• TASK REQUIREMENTS: Once the line containing "Q: What does PET-OMAD-S" is found, copy that line and all remaining lines of the records exactly, including the last one, and add nothing.

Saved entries

Computed values

r²SCAN+rVV10 gives Cs5Am2S4AtCl8 in Immm a field gradient Vzz (S) of 18.3 ×10²¹ V/m², a field gradient's asymmetry (S) of 0.09, a quadrupole coupling size (S) of 30.7 MHz, a highest NQR line (S) of 15.3 MHz, a field gradient Vzz (At) of 6.62 ×10²¹ V/m² and a field gradient's asymmetry (At) of 0.90.
r²SCAN+U predicts that monoclinic NiBiO3 in P21/m has a density of 9.06 g/cm³.
r2SCAN predicts that orthorhombic Ta2Fe3Se8 in Pbam has a magnetisation of 0.25 T and a spin polarisation at Fermi level of -20 %.
r²SCAN+rVV10 gives tetragonal BiYb2K2As in P4mm a formation energy of -0.88 eV/atom.
r2SCAN predicts that orthorhombic VNi3Se2S2 in Cmm2 has an elastic constant (C11) of 73.8 GPa, an elastic constant (C12) of 41.8 GPa, an elastic constant (C13) of 21.3 GPa, an elastic constant (C22) of 88.5 GPa, an elastic constant (C23) of 26.0 GPa and an elastic constant (C33) of 96.0 GPa.
r²SCAN+rVV10 predicts that Ruddlesden–Popper Hf2Ba3S7 in I4/mmm has a formation energy of -2.22 eV/atom.
r²SCAN+rVV10 shifted to the HSE06 gap predicts that monoclinic Sn2GeTe3 in Pm has a refractive index at 589 nm (along b) of 4.50, a refractive index at 589 nm (at 42° from a) of 4.44 and a refractive index at 589 nm (at 40° from c) of 5.20.
r2SCAN gives tetragonal Ga2CuIrBa in P4/mmm a mean Bader basin volume (Ba) of 27.4 Å³, a mean Bader basin volume (Ir) of 25.5 Å³, a mean Bader basin volume (Cu) of 20.1 Å³ and a mean Bader basin volume (Ga) of 20.4 Å³.
r²SCAN+U gives monoclinic CuFe2O10P2 in P21/c an electrons per atom (filled shells, Cu 3d) of 9.0, a band centre from the Fermi level (filled shells, Cu 3d) of -2.76 eV, an electrons per atom (filled shells, Fe 3d) of 5.6, a band centre from the Fermi level (filled shells, Fe 3d) of -5.79 eV, an electrons per atom (filled shells, P 3p) of 1.0 and a band centre from the Fermi level (filled shells, P 3p) of -5.31 eV.
r²SCAN shifted to the HSE06 gap gives monoclinic BiAg3Y2Se6 in C2/m a refractive index at long wavelengths of 3.18, an electronic permittivity of 10.1, a refractive index at 589 nm of 3.87, a birefringence at long wavelengths of 0.161, a birefringence at 589 nm of 0.337 and an onset of direct absorption at 1 per μm of 2.20 eV.
r²SCAN+rVV10 predicts that orthorhombic KCs2Te3 in Cmcm has a mean Bader charge (Cs) of 0.76 e, a mean Bader charge (K) of 0.79 e and a mean Bader charge (Te) of -0.77 e.
r²SCAN+rVV10 predicts that cubic HfAu3NaTe4 in P-43m has a calculated least direct gap with spin-orbit coupling of 1.04 eV.
r2SCAN gives tetragonal AgMg2Ge in P4/mmm an electrons per atom (filled shells, Ag 4d) of 9.9, a band centre from the Fermi level (filled shells, Ag 4d) of -5.54 eV, an electrons per atom (filled shells, Ge 4s) of 1.8, a band centre from the Fermi level (filled shells, Ge 4s) of -8.34 eV, an electrons per atom (filled shells, Ge 4p) of 3.6 and a band centre from the Fermi level (filled shells, Ge 4p) of -3.07 eV.
r2SCAN predicts that tetragonal GaFe3 in I4/mmm has a formation energy of -0.09 eV/atom.
r²SCAN shifted to the HSE06 gap predicts that orthorhombic InYBa2O5 in Cmc21 has an onset of direct absorption at 1 per μm of 4.24 eV, a calculated onset above band gap of 0.20 eV, an onset of direct absorption at 10 per μm of 5.14 eV, a direct absorption at 589 nm of 0.00 per μm and an efficiency of an ideal solar cell 0.5 μm thick by direct absorption of 0.0 %.
r2SCAN gives Ca5PdO6 in C2/m a largest spin moment within a sphere of 1.24 μB.
r²SCAN+rVV10 gives orthorhombic AlNaCs2As2 in Ibam an electron effective mass of 0.60 m_e.
r²SCAN+U gives monoclinic WTl2F7 in Cc a magnetisation of 0.069 T.
r²SCAN shifted to the HSE06 gap gives orthorhombic CdLi2GeS4 in Pmn21 a refractive index at long wavelengths of 2.16, an electronic permittivity of 4.66, a refractive index at 589 nm of 2.24, a birefringence at long wavelengths of 0.021, a birefringence at 589 nm of 0.030 and a Abbe number of 18.
HSE06 gives SrCd2O3 in Immm a calculated least direct gap of 2.02 eV and a calculated band gap with spin-orbit coupling of 1.99 eV.
r2SCAN predicts that tetragonal Cu4Zr3 in I4/mmm has an interband ε2 (0.5 eV) of 38, an interband ε2 (0.75 eV) of 24, an interband ε2 (1 eV) of 23, an interband ε2 (1.25 eV) of 25, an interband ε2 (1.5 eV) of 25 and an interband ε2 (2 eV) of 25.
r2SCAN predicts that orthorhombic Al4IrNiSr2 in Amm2 has an interband ε2 (0.5 eV) of 63, an interband ε2 (0.75 eV) of 45, an interband ε2 (1 eV) of 29, an interband ε2 (1.25 eV) of 22, an interband ε2 (1.5 eV) of 16 and an interband ε2 (2 eV) of 9.7.
r2SCAN gives La2PdSi3 in Fmmm a plasma frequency of 2.59 eV, a rms Fermi velocity of 2.93 ×10⁵ m/s, a resistivity times mean free path of 23.8 ×10⁻¹⁶ Ω m², a lowest plasma frequency of 2.47 eV, a highest plasma frequency of 2.75 eV and a resistivity times mean free path along best axis of 20.8 ×10⁻¹⁶ Ω m².
r2SCAN predicts that rhombohedral Ni8Sc3Sb in R3m has a mean Bader basin volume (Sc) of 10.4 Å³, a mean Bader basin volume (Ni) of 13.6 Å³ and a mean Bader basin volume (Sb) of 20.7 Å³.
First-principles data

amorphous In-Ga mixed oxide with a molar In-to-Ga ratio of 1:5, O atom (bonded to 2 In and 2 Ga at 1.96 to 2.32 Å), defect-free, quenched sample 1 | DFT-r2SCAN (remark: such values missed their lab check; a learned potential made the glass) | ¹⁷O C_Q 1.29 MHz | asymmetry parameter of the nuclear quadrupole interaction 0.45
amorphous In-Ga-Zn-O (In:Ga:Zn = 1:2:1), O atom (bonded to 1 In, 1 Ga and 1 Zn; 3.68 Å from the defect) at an O vacancy (charge 0; the missing O was bonded to 1 In and 2 Ga; nearest metals In at 1.6 Å, Ga at 1.7 Å, Ga at 2.1 Å, Ga at 3.5 Å and Ga at 3.7 Å) | DFT-r2SCAN (remark: such values missed their lab check; a learned potential made the glass; the sign means little, as η is near 1) | ¹⁷O C_Q -3.97 MHz | asymmetry parameter of the nuclear quadrupole interaction 0.96
a-InGaZnO4 obtained at a quenching rate of 3 K ps⁻¹, O atom (bonded to 1 In, 1 Ga and 1 Zn; to 1 In, 1 Ga and 2 Zn without the defect; 2.96 Å from the defect) at interstitial H (charge -1; as H on metal; nearest metals Zn at 1.7 Å, In at 2.0 Å, Ga at 2.4 Å, Zn at 3.0 Å and Ga at 3.1 Å) | HSE06 on r²SCAN geometries (remark: such values missed their lab check; a learned potential made the glass; usually not the lowest form at this charge) | ¹⁷O C_Q 3.66 MHz
amorphous In-Ga-Zn-O (In:Ga:Zn = 2:2:1), O atom (bonded to 2 In and 2 Ga at 1.82 to 2.26 Å), defect-free, quenched sample 5 | r²SCAN with semicore states (remark: such values missed their lab check; a learned potential made the glass) | ¹⁷O C_Q -2.95 MHz
amorphous In-Ga-Zn-O (In:Ga:Zn = 3:1:2), O atom (bonded to 2 In and 1 Zn; to 3 In and 1 Zn without the defect; 3.35 Å from the defect) at interstitial H (charge -1; as a hydroxyl; nearest metals Zn at 2.3 Å, Zn at 2.5 Å, In at 2.6 Å, In at 2.6 Å and In at 2.9 Å) | LAK on r²SCAN geometries (remark: such values missed their lab check; a learned potential made the glass; it may ionize in a larger cell; metals trap two of the electrons, and in HSE06 such forms are almost never as stable as charge +1) | ¹⁷O C_Q 3.77 MHz
amorphous In-Zn mixed oxide with a molar In-to-Zn ratio of 1:5, O atom (bonded to 4 Zn at 1.91 to 2.17 Å), defect-free, quenched sample 2 | r²SCAN with semicore states (remark: such values missed their lab check; a learned potential made the glass) | ¹⁷O C_Q 2.39 MHz
amorphous In-Zn oxide (In:Zn = 1:1), O atom (bonded to 2 In and 2 Zn at 2.04 to 2.10 Å), defect-free, quenched sample 4 | LAK on r²SCAN geometries (remark: such values missed their lab check; a learned potential made the glass; the sign means little, as η is near 1) | ¹⁷O C_Q 2.80 MHz
amorphous In-Ga-Zn oxide (In:Ga:Zn = 4:2:3), O atom (bonded to 1 Ga and 2 Zn at 1.85 to 1.93 Å), defect-free, quenched sample 2 | HSE06 on r²SCAN geometries (remark: such values missed their lab check; a learned potential made the glass) | ¹⁷O C_Q 6.00 MHz
amorphous In-Ga-Zn-O (In:Ga:Zn = 5:1:6), O atom (bonded to 2 In and 1 Zn; 2.69 Å from the defect) at an O vacancy holding one H (charge -1; as H on metal; the missing O was bonded to 1 In, 1 Ga and 1 Zn; nearest metals Ga at 1.8 Å, Zn at 2.1 Å, In at 2.7 Å, In at 3.0 Å and Zn at 3.0 Å) | HSE06 on r²SCAN geometries (remark: such values missed their lab check; a learned potential made the glass; it may ionize in a larger cell; metals trap two of the electrons, and in HSE06 such forms are almost never as stable as charge +1; includes a lasting rearrangement of the glass) | ¹⁷O C_Q 5.59 MHz
amorphous In-Zn mixed oxide with a molar In-to-Zn ratio of 1:3, O atom (bonded to 4 In; 3.81 Å from the defect) at interstitial H (charge -1; as H on metal; nearest metals Zn at 1.6 Å, Zn at 1.9 Å, In at 2.9 Å, Zn at 3.0 Å and Zn at 3.0 Å) | DFT-r2SCAN (remark: such values missed their lab check; a learned potential made the glass; usually not the lowest form at this charge) | ¹⁷O C_Q -1.85 MHz | asymmetry parameter of the nuclear quadrupole interaction 0.38
amorphous In-Ga-Zn-O (In:Ga:Zn = 2:1:3), O atom (bonded to 2 In, 1 Ga and 1 Zn; 3.38 Å from the defect) at interstitial H (charge -1; as H on metal; nearest metals In at 1.7 Å, Ga at 2.6 Å, Zn at 2.7 Å, Ga at 2.8 Å and Zn at 3.1 Å) | HSE06 on r²SCAN geometries (remark: such values missed their lab check; a learned potential made the glass; usually not the lowest form at this charge; includes a lasting rearrangement of the glass) | ¹⁷O C_Q 1.41 MHz
amorphous In2O3, O atom (bonded to 3 In at 1.97 to 2.12 Å), defect-free, quenched sample 4 | HSE06 on r²SCAN geometries (remark: such values missed their lab check; a learned potential made the glass) | ¹⁷O C_Q 5.57 MHz
amorphous In-Ga-Zn-O (In:Ga:Zn = 1:4:1), O atom (bonded to 1 In and 2 Ga; to 1 In and 3 Ga without the defect; 2.55 Å from the defect) at an O vacancy holding two H (charge 0; as two H on metals; the missing O was bonded to 3 Ga; nearest metals Ga at 1.8 Å, Ga at 2.0 Å, Ga at 2.4 Å, Ga at 2.8 Å and Zn at 3.2 Å) | HSE06 on r²SCAN geometries (remark: such values missed their lab check; a learned potential made the glass) | ¹⁷O C_Q 3.95 MHz
amorphous In-Ga-Zn oxide (In:Ga:Zn = 3:1:1), O atom (bonded to 3 In and 1 Ga; to 2 In and 1 Ga without the defect; 3.31 Å from the defect) at an O vacancy holding two H (charge +2; as one H on metal and a hydroxyl; the missing O was bonded to 3 In and 1 Ga; nearest metals Ga at 1.7 Å, In at 2.3 Å, In at 2.6 Å, In at 2.9 Å and In at 3.3 Å) | LAK on r²SCAN geometries (remark: such values missed their lab check; a learned potential made the glass) | ¹⁷O C_Q 2.85 MHz
amorphous Ga-Zn mixed oxide with a molar Ga-to-Zn ratio of 2:1, O atom (bonded to 2 Ga and 1 Zn; 3.89 Å from the defect) at an O vacancy holding one H (charge -1; as H on metal; the missing O was bonded to 3 Ga; nearest metals Ga at 1.4 Å, Ga at 1.6 Å, Ga at 2.2 Å, Ga at 3.4 Å and Zn at 3.4 Å) | DFT-r2SCAN (remark: such values missed their lab check; a learned potential made the glass; metals trap two of the electrons, and in HSE06 such forms are almost never as stable as charge +1) | ¹⁷O C_Q 6.03 MHz | asymmetry parameter of the nuclear quadrupole interaction 0.22
amorphous In-Ga-Zn-O (In:Ga:Zn = 2:1:2), O atom (bonded to 2 Ga and 1 Zn; 2.57 Å from the defect) at interstitial H (charge -1; as a hydroxyl; nearest metals Zn at 2.5 Å, In at 2.7 Å, Ga at 2.7 Å, Ga at 2.9 Å and Ga at 3.0 Å) | HSE06 on r²SCAN geometries (remark: such values missed their lab check; a learned potential made the glass; it may ionize in a larger cell; metals trap two of the electrons, and in HSE06 such forms are almost never as stable as charge +1; includes a lasting rearrangement of the glass) | ¹⁷O C_Q 4.96 MHz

DFT results

Q: What does GGA-PBE give for NiSiTi (F-43m) (-3.6% biaxial strain in the (110) plane)?
A: The softest optical mode frequency at q = 0 (negative if unstable) is 297.8 cm-1.

Task: estimate the GFN1-xTB (tight binding) result for CMoN3Ti3 (Amm2).
Answer: softest optical mode frequency at q = 0 (negative if unstable) -114.0 cm-1

Q: What does GGA-PBEsol give for Cd3Na2Te4 (P-43m) (at 1 GPa)?
A: The softest optical mode frequency at q = 0 (negative if unstable) is 33.42 cm-1.

When unstrained GeO2 (P42/mnm) is measured, the electronic permittivity is 4.4 (along c). When unstrained GeO2 (hexagonal, P3121) is measured, the size of the birefringence is 0.04. When unstrained GeO2 (quartz, P3121) is measured, the refractive index is 1.735.
Q: What does GGA-PBE give for α-quartz GeO2 (P3221) (+2.4% biaxial strain in the (0001) plane)?
A: The softest optical mode frequency at q = 0 (negative if unstable) is 103.0 cm-1, the orientationally averaged electronic relative permittivity ε_r,∞ is 3.069, the isotropically averaged refractive index n(λ → ∞) is 1.752 and the signed birefringence (n_ε − n_ω) is 0.014.

Task: estimate the MACE-MPA-0 (machine-learned potential) result for HfO4V (R-3m).
Answer: softest optical mode frequency at q = 0 (negative if unstable) 94.81 cm-1

Task: estimate the EAM (force field) result for Al2CuPd (P-3m1) (on the lattice of AuCuAl2).
Answer: softest optical mode frequency at q = 0 (negative if unstable) 104.3 cm-1

Task: estimate the PBE+D3(BJ) result for BrHgPSr (Pmm2) (+2% uniaxial strain along [010], other dimensions held).
Answer: softest optical mode frequency at q = 0 (negative if unstable) 38.76 cm-1

In the lab, SrTiO3 (Pm-3m) at ambient pressure shows an electronic permittivity of 6.1 (refractive index squared). In the lab, SrTiO3 (cubic, Pm-3m) at ambient pressure shows a refractive index of 2.4082 (at 589 nm). In the lab, SrTiO3 (phase not stated) at ambient pressure shows a size of the birefringence of 0.0024 (single crystal, fully 18O-substituted, approximate low-temperature maximum, under 1.40 kV/cm along [110], rotating analyzer).
Q: What does GGA-PBEsol give for cubic perovskite strontium titanate (at 4 GPa)?
A: The softest optical mode frequency at q = 0 (negative if unstable) is 51.05 cm-1, the orientationally averaged electronic relative permittivity ε_r,∞ is 6.269, the isotropically averaged refractive index n(λ → ∞) is 2.504 and the signed birefringence (n_ε − n_ω) is 0.000.

Q: What does GGA-PBEsol give for cubic Ag2O (Pn-3m)?
A: The softest optical mode frequency at q = 0 (negative if unstable) is 41.59 cm-1.

Q: What does Stillinger-Weber (force field) give for zinc-blende ZnS (F-43m) (+2.25% shear strain between [001] and [110])?
A: The softest optical mode frequency at q = 0 (negative if unstable) is 471.5 cm-1.

Q: What does MACE-MPA-0+D3(BJ) (machine-learned potential) give for Cs2BaPbCl6 (P4/mmm)?
A: The softest optical mode frequency at q = 0 (negative if unstable) is -51.67 cm-1.

Task: estimate the GGA-PBE result for pyrite-type iridium diselenide.
Answer: softest optical mode frequency at q = 0 (negative if unstable) 25.95 cm-1

Q: What does optB88-vdW give for fct iron platinum?
A: The softest optical mode frequency at q = 0 (negative if unstable) is 153.2 cm-1.

Task: estimate the GGA-PBE result for Al2CdCu (P-3m1).
Answer: softest optical mode frequency at q = 0 (negative if unstable) 70.31 cm-1

Q: What does GGA-PBE give for RbTaO3 (Amm2)?
A: The softest optical mode frequency at q = 0 (negative if unstable) is 59.39 cm-1, the orientationally averaged electronic relative permittivity ε_r,∞ is 5.122 and the isotropically averaged refractive index n(λ → ∞) is 2.263.

Q: What does PET-OMat-S (machine-learned potential) give for Hf2Si8TaZr (C222)?
A: The softest optical mode frequency at q = 0 (negative if unstable) is 92.53 cm-1.

Q: What does GGA-PBE give for niobium phosphide (NbP) (I4_1md)?
A: The softest optical mode frequency at q = 0 (negative if unstable) is 179.5 cm-1.

Q: What does PET-OMat-S+D3(BJ) (machine-learned potential) give for Ga2SiTe (P3m1)?
A: The softest optical mode frequency at q = 0 (negative if unstable) is 46.57 cm-1.

Task: estimate the PET-OMAD-S (machine-learned potential) result for Ta4WTi2C7 (Cm).
Answer: softest optical mode frequency at q = 0 (negative if unstable) 81.38 cm-1

Q: What does optB88-vdW give for tungsten disulfide (WS2) (P6_3/mmc) (+2.4% biaxial strain in the (0001) plane)?
A: The softest optical mode frequency at q = 0 (negative if unstable) is 26.84 cm-1.

Task: estimate the RPBE+D3 result for wurtzite aluminum antimonide.
Answer: softest optical mode frequency at q = 0 (negative if unstable) 46.64 cm-1

Task: estimate the PET-OMat-S (machine-learned potential) result for ThRu2Ge2 (I4/mmm) (+0.8% uniaxial strain along [110]).
Answer: softest optical mode frequency at q = 0 (negative if unstable) 79.88 cm-1

Task: estimate the SevenNet-l3i5 (machine-learned potential) result for ScInO3 (Cm).
Answer: softest optical mode frequency at q = 0 (negative if unstable) 60.37 cm-1

Q: What does PET-OMat-S (machine-learned potential) give for zinc-blende indium antimonide (+2% uniaxial strain along [001], other dimensions held)?
A: The softest optical mode frequency at q = 0 (negative if unstable) is 156.1 cm-1.

Task: estimate the PBE+D3(BJ) result for InTe (R3m) (on the lattice of InSe).
Answer: softest optical mode frequency at q = 0 (negative if unstable) 35.63 cm-1

Q: What does PET-OMAD-S (machine-learned potential) give for MgNa2Se4Sn (C2/m)?
A: The softest optical mode frequency at q = 0 (negative if unstable) is 71.61 cm-1.

Task: estimate the PW91 result for AlIr2Mg (Fm-3m).
Answer: softest optical mode frequency at q = 0 (negative if unstable) 148.4 cm-1

Task: estimate the PET-OMAD-S (machine-learned potential) result for TaNbC2 (Pmm2).
Answer: softest optical mode frequency at q = 0 (negative if unstable) 114.0 cm-1

Q: What does rev-vdW-DF2 give for ZrTaNb2N4 (P-6m2)?
A: The softest optical mode frequency at q = 0 (negative if unstable) is 94.27 cm-1.

Q: What does MACE-MPA-0 (machine-learned potential) give for InNaS2 (R-3m) (on the lattice of NaBiS2)?
A: The softest optical mode frequency at q = 0 (negative if unstable) is 86.88 cm-1.

Q: What does SevenNet-l3i5 (machine-learned potential) give for AgBiF4 (Cmmm)?
A: The softest optical mode frequency at q = 0 (negative if unstable) is 47.33 cm-1.

Task: estimate the LDA result for ordered Ge0.25Si0.75 (R3m).
Answer: softest optical mode frequency at q = 0 (negative if unstable) 95.32 cm-1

• RESPONSE:
Q: What does PET-OMAD-S (machine-learned potential) give for MgNa2Se4Sn (C2/m)?
A: The softest optical mode frequency at q = 0 (negative if unstable) is 71.61 cm-1.

Task: estimate the PW91 result for AlIr2Mg (Fm-3m).
Answer: softest optical mode frequency at q = 0 (negative if unstable) 148.4 cm-1

Task: estimate the PET-OMAD-S (machine-learned potential) result for TaNbC2 (Pmm2).
Answer: softest optical mode frequency at q = 0 (negative if unstable) 114.0 cm-1

Q: What does rev-vdW-DF2 give for ZrTaNb2N4 (P-6m2)?
A: The softest optical mode frequency at q = 0 (negative if unstable) is 94.27 cm-1.

Q: What does MACE-MPA-0 (machine-learned potential) give for InNaS2 (R-3m) (on the lattice of NaBiS2)?
A: The softest optical mode frequency at q = 0 (negative if unstable) is 86.88 cm-1.

Q: What does SevenNet-l3i5 (machine-learned potential) give for AgBiF4 (Cmmm)?
A: The softest optical mode frequency at q = 0 (negative if unstable) is 47.33 cm-1.

Task: estimate the LDA result for ordered Ge0.25Si0.75 (R3m).
Answer: softest optical mode frequency at q = 0 (negative if unstable) 95.32 cm-1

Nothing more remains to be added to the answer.